Task statement:
Repeat the records below exactly, beginning at the first line and finishing with the line that contains "largest displacement of".

-- -- --

## Rh4Pd (Immm)
PET-OMat-S (machine-learned potential) results
heat of formation: 0.0 eV/atom

## Ca2Pd9Sb4 (P-3m1), neutral vacant calcium site (VCa), simulation box of 45 atoms
r2SCAN results
avg. 1NN radial relaxation around the defect (+ outward, − inward): -0.261 angstrom
largest displacement of a host atom: 2.727 angstrom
MS2 gives a two-dimensional (2D) nanosheet of S4 Ta1 W1 a DOS within ~0.4 eV of EF of 0.418 states/eV per atom. r2SCAN meta-GGA gives neutral Fe_{Cu} (10-fold site) in Cu1 Fe1 Se2 (space group P-42m) (32-atom cell, from the pure elements) (remark: doubtful: it includes the strain energy of another functional's geometry) a defect formation enthalpy ΔHf of -0.18 eV. RPBE gives neutral V_{Te} (site 1 of 3) in Ge5 S2 Te3 (space group Cm) (30-atom cell, from the pure elements) (remark: doubtful: it includes the strain energy of another functional's geometry) a defect formation enthalpy ΔHf of 1.42 eV. PET-OMAD-S (machine-learned potential) predicts that alpha-WP2 (100) (11.1 Å film) has a surface energy per unit area of 1.70 J m-2. MS2 predicts that Si2 Ta1 Ti1 (11-20) (space group P-6m2) (7.3 Å film) has a vacuum work function of 3.60 eV. DFT (PBEsol) predicts that Hf_{Sc} in Os2 Sc1 (space group P63/mmc) (1 in 12) has a DOS within ~0.4 eV of EF of 0.900 states/eV per atom. When C2 N2 S2 Sr1 (C2/c) is measured, the volume is 19.12 Å³/atom (diffraction). PET-OMat-S (machine-learned potential) predicts that C2 N2 S2 Sr1 (space group C2/c) has a volume per atom of 20.0 Å^3/atom. DFT (PBE) predicts that Mo1 Ti1 (010) (space group Cmmm) (9.3 Å film) has a vacuum work function of 4.59 eV.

-- -- --

Solution to this problem:
## Rh4Pd (Immm)
PET-OMat-S (machine-learned potential) results
heat of formation: 0.0 eV/atom

## Ca2Pd9Sb4 (P-3m1), neutral vacant calcium site (VCa), simulation box of 45 atoms
r2SCAN results
avg. 1NN radial relaxation around the defect (+ outward, − inward): -0.261 angstrom
largest displacement of a host atom: 2.727 angstrom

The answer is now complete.